# WORK INSTRUCTION
In the forum question about predicting unlabelled attributes with WEKA, how many elements does the binary array have?

# PROVIDED TEXT
How to predict several unlabelled attributes at once using WEKA and NaiveBayes? - machine-learning

I have a binary array that has 96 elements, it could look someting like this:
[false, true, true, false, true, true, false, false, false, true.....]
Each element represents a time interval in 15 minutes starting from 00.00. The first element is 00.15, the second is 00.30, the third 00.45 etc. The boolean tells whether a house has been occupied in that time interval.
I want to train a classifier, so that it can predict the rest of a day, when only some part of the day is known. Let's say I have observations for the past 100 days, and I only know the the first 20 elements of the current day.
How can I use classification to predict the rest of the day?
I tried creating a ARFF file that looks like this:
#RELATION OccupancyDetection
#ATTRIBUTE Slot1 {true, false}
#ATTRIBUTE Slot2 {true, false}
#ATTRIBUTE Slot3 {true, false}
...
#ATTRIBUTE Slot96 {true, false}
#DATA
false,false,false,false,false,false,false,false,false,false,false,false,false,false,false,false,false,false,false,false,false,false,false,false,false,false,false,false,false,false,false,false,false,false,false,false,false,false,false,false,false,false,false,false,false,false,false,false,false,false,false,false,true,true,true,true,true,true,true,false,true,true,true,false,true,false,false,false,false,false,false,true,false,false,false,false,false,false,false,false,false,false,false,false,false,false,false,false,false,false,false,false,false,false,false,false
false,false,false,false,false,false,false,false,false,false,false,false,false,false,false,false,false,false,false,false,false,false,true,false,false,false,false,false,false,false,false,false,false,false,false,false,false,false,false,false,true,true,true,true,true,false,false,false,false,false,false,false,false,false,false,false,false,false,false,false,false,true,true,true,true,false,false,false,false,false,false,false,false,false,false,false,false,false,false,false,false,false,false,false,false,false,false,false,false,false,false,false,false,false,false,false
.....
And did a Naive Bayes classification on it. The problem is, that the results only show the success of one attribute (the last one, for instance).
A "real" sample taken on a given day might look like this:
true,true,true,true,true,true,true,?,?,?,?,?,?,?,?,?,?,?,?,?,?,?,?,?,?,?,?,?,?,?,?,?,?,?,?,?,?,?,?,?,?,?,?,?,?,?,?,?,?,?,?,?,?,?,?,?,?,?,?,?,?,?,?,?,?,?,?,?,?,?,?,?,?,?,?,?,?,?,?,?,?,?,?,?,?,?,?,?,?,?,?,?,?,?,?,?
How can i predict all the unlabelled attributes at once?

# AVAILABLE DATA
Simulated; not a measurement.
{"formula": "CaY2ScBi4", "space_group": "P2/m", "property": "orbital make-up of the electronic states", "method": {"name": "r²SCAN+rVV10, with Löwdin's projections of the states", "program": "our DFT code", "known_error": "In our tests on 61 crystals, our DFT code and VASP agreed within 0.05 eV on a centre and 1 point on a share nine times in ten, but another choice of orbitals often changes a share by 10 to 60% of itself, and typically moves a centre by 0.1 eV, or by 0.3 for an early metal's d and 0.7 for a metal's p."}, "notes": ["Our DFT code projects the states on free atoms' orbitals, made orthogonal by Löwdin's method, and our own script averages over energy, so counts and shares are approximate.", "A shell's centre is the mean energy of the middle 80% of its filled states, over all its element's atoms, and its marks are the means around their 10% and 90% points. Its count includes its share of the bonds, so a formally empty shell has one too.", "Energies are from the Fermi level, and states are counted down to −17 eV. A shell may have gaps between its marks, so its centre is a mean and needn't be a level. Weight in a distant band can pull a mark far out, and the centre too.", "Densities of states are of both spins, and are converged to about 5%, except beside narrow peaks and in dips. Those at the Fermi level are averaged over about 0.1 eV, so beside a steep edge they take in its tail.", "The rest of the states lies in shells that aren't named, such as most elements' outer s, or in no orbital, as between the atoms. Most metals' empty p shells aren't projected on, so their neighbours' counts and shares take in part of that weight.", "The empty d shell of Ca is projected on for the shares, and not for the counts.", "The d shells of Ca, Y and Sc are wide enough to take in part of the neighbours' states, so their weight in the filled states and at the Fermi level can be too high.", "These states are calculated without spin–orbit coupling, which would split Bi 6p."], "values": {"filled_shells": {"Y 4d": {"electrons_per_atom": 1.9, "centre_eV": null, "lower_mark_eV": null, "upper_mark_eV": -0.6}, "Sc 3d": {"electrons_per_atom": 1.7, "centre_eV": -1.41, "lower_mark_eV": null, "upper_mark_eV": -0.5}, "Bi 6s": {"electrons_per_atom": 1.7, "centre_eV": -10.22, "lower_mark_eV": -10.7, "upper_mark_eV": -9.5}, "Bi 6p": {"electrons_per_atom": 4.0, "centre_eV": -1.64, "lower_mark_eV": -3.0, "upper_mark_eV": -0.5}}, "states_at_the_fermi_level_per_eV_per_atom": 0.32, "mean_states_per_eV_per_atom_in_ranges_from_the_fermi_level": {"−1.5 to 0 eV": 1.02, "−0.3 to 0 eV": 0.42, "0 to 0.3 eV": 0.23, "0 to 1.5 eV": 0.19}, "shares_at_the_fermi_level_percent": {"Bi 6p": 65, "Y 4d": 15, "Sc 3d": 9, "Ca 3d": 8, "the rest": 2}, "states_at_the_fermi_level_per_eV_per_atom_of_its_element": {"Ca 3d": 0.22, "Y 4d": 0.2, "Sc 3d": 0.23, "Bi 6s": 0.003, "Bi 6p": 0.42}}, "structure": {"cell": {"a": 7.621, "b": 4.402, "c": 7.705, "beta": 109.23}, "sites": [["Ca", "1a", 0, 0, 0], ["Y", "1e", 0.5, 0.5, 0], ["Y", "1g", 0.5, 0, 0.5], ["Sc", "1f", 0, 0.5, 0.5], ["Bi", "2m", 0.2412, 0, 0.7383], ["Bi", "2n", 0.2485, 0.5, 0.2594]], "relaxed_in": "r²SCAN+rVV10", "starting_structure": "a calculated one from the Alexandria database"}, "ground_state": {"method": "r²SCAN+rVV10", "program": "our DFT code", "energy_above_hull_meV_per_atom": 50, "magnetic_order": "none"}, "notes_on_the_results": {"notes": ["Part of Y 4d lies far down, among the s bands, which pull its lower mark down to −7.7 eV, and can pull its centre too, which comes out at −1.83 eV, so neither is given as a value.", "Part of Sc 3d lies far down, among the s bands, which pull its lower mark down to −5.1 eV, so that isn't given as a value.", "Within 1.5 eV of the Fermi level the density of states, per eV and atom and averaged over about 0.1 eV, is highest (1.57) at −1.15 eV. It stays above half of that from −1.63 to −0.48 eV, which reaches beyond those 1.5 eV. Within 1.5 eV of the Fermi level it is lowest (0.093) at +0.65 eV."]}, "run_times": {"this_property": ["Our DFT code, r²SCAN+rVV10 single point with density of states, 2 runs (8 atoms, 200 k-points, 1,215-point k-mesh for the density of states): 40 to 50 s each on 16 vCPUs (AMD EPYC).", "Of these, the runs added for the analysis of the shells (methods run: r²SCAN+rVV10) used 11 vCPU-minutes.", "Of these, the runs added for the analysis of the Fermi level (methods run: r²SCAN+rVV10) used 13 vCPU-minutes.", "A calculation may also rest on runs that weren't added for it."]}}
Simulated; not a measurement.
{"formula": "V14CrIr", "space_group": "Cmmm", "property": "electric field gradients and quadrupole couplings", "method": {"name": "r²SCAN", "program": "our DFT code", "known_error": "In our tests on 74 crystals, none a known magnet or with a U, 83 quadrupole couplings lay typically 10% from the measured ones, but small ones can be far off, and in four salts with nearly degenerate d orbitals Fe's Mössbauer splittings were mostly 1.6 to 3 times too large."}, "notes": ["The gradients are for atoms at rest. Vzz is the tensor's principal value of largest size. A coupling is the size of eQVzz/h, for the isotope's tabulated quadrupole moment Q (Stone, IAEA, INDC(NDS)-0833, 2021). A site's number counts its element's sites in the structure's order. The gradients are calculated with harder PAW data than usual, which can change the gradients at elements other than Ir by about a tenth.", "Spin–orbit coupling is left out, which can move the gradients at and beside Ir. In our tests it moved some heavy elements' by next to nothing, and Bi's in Bi₂Se₃ by over half.", "The gradient at Ir is less sure than the known error says. In our repeats of gradients over 0.3 × 10²¹ V/m² that passed our other checks, our DFT code's and VASP's sizes differed by over a quarter at 17 of 48 sites of Ni and 12 of 44 of Ir, against 4% of all others.", "The gradients are those of the magnetic state, whose order, uneven filling of the orbitals or slight distortion can give a site a gradient or an asymmetry that the structure's symmetry forbids. Where it makes a site's atoms differ, the largest is given. An NQR line leaves out the hyperfine field of that order, which would split it.", "The remaining notes are on the crystal's structure and ground state.", "r²SCAN puts the magnetic metals Cr, Fe and Co too low in energy beside many of their compounds, so one that has been made can seem unstable, most of all where that element is among its competing phases.", "r²SCAN can give a metal moments that are too large, or that the real one lacks, and can choose the wrong order."], "caution": "Some of these results are doubtful; see the notes after them.", "structure": {"cell": {"a": 5.934, "b": 8.425, "c": 8.423}, "sites": [["V", "2a", 0, 0, 0], ["V", "2b", 0.5, 0, 0], ["V", "4e", 0.25, 0.25, 0], ["V", "4f", 0.25, 0.25, 0.5], ["V", "8n", 0, 0.2507, 0.2478], ["V", "8o", 0.2551, 0, 0.2511], ["Cr", "2c", 0.5, 0, 0.5], ["Ir", "2d", 0, 0, 0.5]], "relaxed_in": "r²SCAN", "starting_structure": "a guess, made by putting other elements into another crystal's structure, and relaxing or resizing it with learned potentials"}, "values": {"sites": {"V1": {"Vzz_1e21_V_per_m2": 0.02}, "V2": {"Vzz_1e21_V_per_m2": 0.59, "asymmetry": 0.58, "isotope": "51V", "quadrupole_coupling_size_MHz": 0.748, "highest_NQR_line_MHz": 0.155}, "V3": {"Vzz_1e21_V_per_m2": -0.54, "asymmetry": 0.27, "isotope": "51V", "quadrupole_coupling_size_MHz": 0.68, "highest_NQR_line_MHz": 0.145}, "V4": {"Vzz_1e21_V_per_m2": -0.87, "asymmetry": 0.15, "isotope": "51V", "quadrupole_coupling_size_MHz": 1.09, "highest_NQR_line_MHz": 0.233}, "V5": {"Vzz_1e21_V_per_m2": 1.3, "asymmetry": 0.26, "isotope": "51V", "quadrupole_coupling_size_MHz": 1.63, "highest_NQR_line_MHz": 0.348}, "V6": {"Vzz_1e21_V_per_m2": -0.74, "asymmetry": 0.44, "isotope": "51V", "quadrupole_coupling_size_MHz": 0.935, "highest_NQR_line_MHz": 0.196}, "Cr": {"Vzz_1e21_V_per_m2": 3.72, "asymmetry": 0.01, "isotope": "53Cr", "quadrupole_coupling_size_MHz": 13.5, "highest_NQR_line_MHz": 6.74}}}, "ground_state": {"method": "r²SCAN", "program": "our DFT code", "energy_above_hull_meV_per_atom": 14, "magnetic_order": "ferrimagnetic"}, "notes_on_the_results": {"notes": ["At Ir, a coarser mesh of k-points changes the gradient by 7%.", "By Löwdin's projections, Ir's d orbitals hold 7.88 electrons, and dxy + dx²−y² − (dxz + dyz)/2 − dz² is 0.00, with z along the axis of Vzz. These counts move charge from anions to cations, so they compare only between sites with like neighbours, and to about 0.03 electron. A positive imbalance makes Vzz more positive, but uneven p orbitals, which aren't counted, often outweigh it.", "At V1, V2, V3, V4, V5, V6 and Cr, a coarser mesh of k-points may change the gradient by up to a quarter, or by 0.04 × 10²¹ V/m² where it is small.", "At V1 the asymmetry comes out as 0.78, and 51V's coupling and highest NQR line as 0.028 and 0.006 MHz. Only Vzz is given as a value, and it shows only that the gradient is near zero, since in a metal so small a one may be mostly the k-mesh's noise.", "Where the asymmetry is near 1, Vzz's sign and axis say little."]}, "run_times": {"this_property": ["Our DFT code, r²SCAN single point with electric field gradients, 2 runs (16 atoms, spin-polarised, 800 eV cutoff): 2.5 min (420 k-points) and 6.0 min (960 k-points) on 16 vCPUs (AMD EPYC).", "Our DFT code, r²SCAN single point (16 atoms, 968 k-points, spin-polarised): 3.9 min on 16 vCPUs (AMD EPYC).", "Together these used 3.3 vCPU-hours."]}}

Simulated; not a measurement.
{"formula": "Sr2CoMoO6", "space_group": "C2/m", "property": "relaxed structure and formation energy", "method": {"name": "r²SCAN+U (U = 2.3 eV on Co and 2.7 eV on Mo)", "program": "dft", "known_error": "On oxides and halides with a U in our tests, it missed measured formation enthalpies by 0.03 eV per atom and volumes by 1% on average. Its competing phases and elements may have used any of our builds. Put on one zero, their energies agreed within 0.13 meV per atom in nine of ten, but about one magnetic run in fifty ended in another state."}, "notes": ["A learned potential took the relaxation's first steps, and DFT finished it. No distortion of lower symmetry was looked for, except any that an order of spins or orbitals brings, so the crystal may be unstable against one.", "The hull is built from a list of measured and predicted phases of these elements, in the same method. Most of those were relaxed by a learned potential and then loosely by DFT, which in a few left the potential's cell as it was.", "The energies of the metals with a U, and of O₂, F₂ and Cl₂, each have a shift that is fitted to measured formation enthalpies.", "A label such as O1 counts that element's sites, in the structure's order.", "The formation energy is relative to fcc Sr (ferromagnetic in r²SCAN, unlike the real metal; the moments lower that metal by about 8 meV per Sr atom), Co's fitted energy, Mo's fitted energy and O₂'s fitted energy.", "Its gap is called direct or indirect in the zone of the magnetic cell, which is twice as large as the crystal's primitive cell and folds its bands.", "In our tests on oxides, the gap in r²SCAN with a U missed measured ones by 0.5 eV on average, and was about as often too wide as too narrow.", "r²SCAN+U can choose the wrong magnetic order, or give one to a crystal that really has none.", "With a U, an order of the d orbitals can distort a crystal far more than it really does."], "caution": "Some of these results are doubtful; see the notes after them.", "values": {"formation_energy_eV_per_atom": -2.5, "energy_above_hull_meV_per_atom": 0, "band_gap_eV": 1.85, "gap_is_direct": false, "least_direct_gap_eV": 1.92, "density_g_per_cm3": 5.71, "volume_Å3_per_atom": 12.39, "magnetic_order": "antiferromagnetic", "kind_of_order_is_decided_in_this_method": true, "net_moment_μB_per_formula_unit": 0.0, "dimensions_of_bonding": 3, "is_polar": false, "nearest_neighbours_Å": {"Mo–O": 1.91, "Co–O": 2.08, "Sr–O": 2.53}, "neighbours": {"Sr": "12 O at 2.53 to 3.10 Å [SrO₁₂ cuboctahedron]", "Co": "6 O at 2.08 Å [CoO₆ octahedron]", "Mo": "6 O (4 at 1.91 and 2 at 1.92 Å) [MoO₆ octahedron]", "O1": "1 Mo at 1.92 Å, 1 Co at 2.08 Å (Mo–O–Co 162°) and 4 Sr (1 at 2.53, 2 at 2.81 and 1 at 3.10 Å)", "O2": "1 Mo at 1.91 Å, 1 Co at 2.08 Å (Mo–O–Co 167°) and 4 Sr (2 at 2.63 and 2 at 2.97 Å)"}, "shortest_distances_of_other_pairs_Å": {"Sr–Co": 3.41, "Sr–Mo": 3.41, "Sr–Sr": 3.92, "Co–Mo": 3.94}, "lowest_mixture_of_other_formulas": [{"formula": "Sr3MoO6", "space_group": "P1", "share_of_atoms": 0.5, "formation_energy_eV_per_atom": -2.848, "structure_is_by_analogy": true}, {"formula": "SrMoO4", "space_group": "I4_1/a", "share_of_atoms": 0.3, "formation_energy_eV_per_atom": -2.678, "structure_is_from": "the Materials Project"}, {"formula": "CoO", "space_group": "P6_3mc", "share_of_atoms": 0.2, "formation_energy_eV_per_atom": -1.233, "structure_is_from": "the Materials Project"}], "energy_above_that_mixture_meV_per_atom": -26}, "measured": ["Measured on Sr2CoMoO6 (I4/m): formation enthalpy -2423 kJ/mol, or -2.511 eV/atom (powder, 298.15 K, drop solution calorimetry).", "Measured on Sr2CoMoO6 (I4/m): formation enthalpy -2423 kJ/mol (powder, 298.15 K, drop solution calorimetry)."], "structure": {"cell": {"a": 9.689, "b": 5.58, "c": 5.632, "beta": 125.52}, "sites": [["Sr", "4i", 0.2512, 0, 0.7553], ["Co", "2a", 0, 0, 0], ["Mo", "2d", 0, 0.5, 0.5], ["O", "4i", 0.2602, 0, 0.3149], ["O", "8j", 0.0289, 0.2593, 0.7677]], "relaxed_in": "r²SCAN+U (U = 2.3 eV on Co and 2.7 eV on Mo)", "before_relaxation": {"source": "a calculated one from the Materials Project", "space_group": "Fm-3m", "cell": {"a": 8.013}, "sites": [["Sr", "8c", 0.25, 0.25, 0.25], ["Co", "4a", 0, 0, 0], ["Mo", "4b", 0.5, 0.5, 0.5], ["O", "24e", 0.2579, 0, 0]]}}, "notes_on_the_results": {"notes": ["The crystal's relaxation began in space group Fm-3m with 10 atoms in the primitive cell, and didn't keep that symmetry.", "Through its 12 O, Sr shares faces with 6 Sr, 4 Co and 4 Mo, and corners with 12 Sr. Through its 6 O, Co shares faces with 8 Sr, and corners with 6 Mo. Through its 6 O, Mo shares faces with 8 Sr, and corners with 6 Co.", "The CoO in the mixture lies 4 meV per atom below its usual form, which is in space group Fm-3m (COD 1533087).", "Another structure of this formula, one from the Materials Project in space group I4/m, is level with the crystal, and has nearly the same volume.", "Occupations of the d shells' natural orbitals, out of 1 for each spin, with U = 2.3 eV on Co and 2.7 eV on Mo: Co, majority 1.00, 0.99 × 4 and minority 0.98, 0.97, 0.13, 0.12, 0.05; Mo, 0.42 × 2, 0.39, 0.38 × 2 in both spins.", "The electrons with a U may settle in several states, and this is the lowest that a search found in this cell. The orbitals with a U have less symmetry than the starting structure, and the atoms were free to follow."]}, "run_times": {"relaxation_and_ground_state": ["r²SCAN+U single point, 3 runs (10 atoms, 4×4×4 k-mesh, spin-polarised): 7 to 8 s each on 4 vCPUs (AMD EPYC), summing to 23 s.", "r²SCAN+U search for the lowest filling of the orbitals, 3 runs (spin-polarised, light settings): from 10 s (20 atoms, 15 k-points) to 53 s (10 atoms, 3×3×3 k-mesh) on 4 vCPUs (AMD EPYC), summing to 96 s.", "r²SCAN+U single point, 16 runs: from 4 s (10 atoms, 4×4×4 k-mesh, light settings) to 12 s (20 atoms, 32 k-points, spin-polarised, light settings) on 4 vCPUs (AMD EPYC), summing to 2.4 min.", "r²SCAN+U single point, 5 runs (spin-polarised): from 7 s (20 atoms, 32 k-points, light settings) to 18 s (20 atoms, 192 k-points) on 16 vCPUs (AMD EPYC), summing to 59 s.", "r²SCAN+U relaxation, 3 runs (10 atoms, 4×4×4 k-mesh, spin-polarised): from 9 s (5 steps) to 27 s (10 steps) on 4 vCPUs (AMD EPYC), summing to 46 s.", "r²SCAN+U single point with band energies, 3 runs (20 atoms, 192 k-points, spin-polarised): from 17 s (bands at 20 k-points) to 29 s (bands at 50 k-points) on 16 vCPUs (AMD EPYC), summing to 70 s.", "Together these used 55 vCPU-minutes."]}}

# EXERCISE OUTPUT
96 elements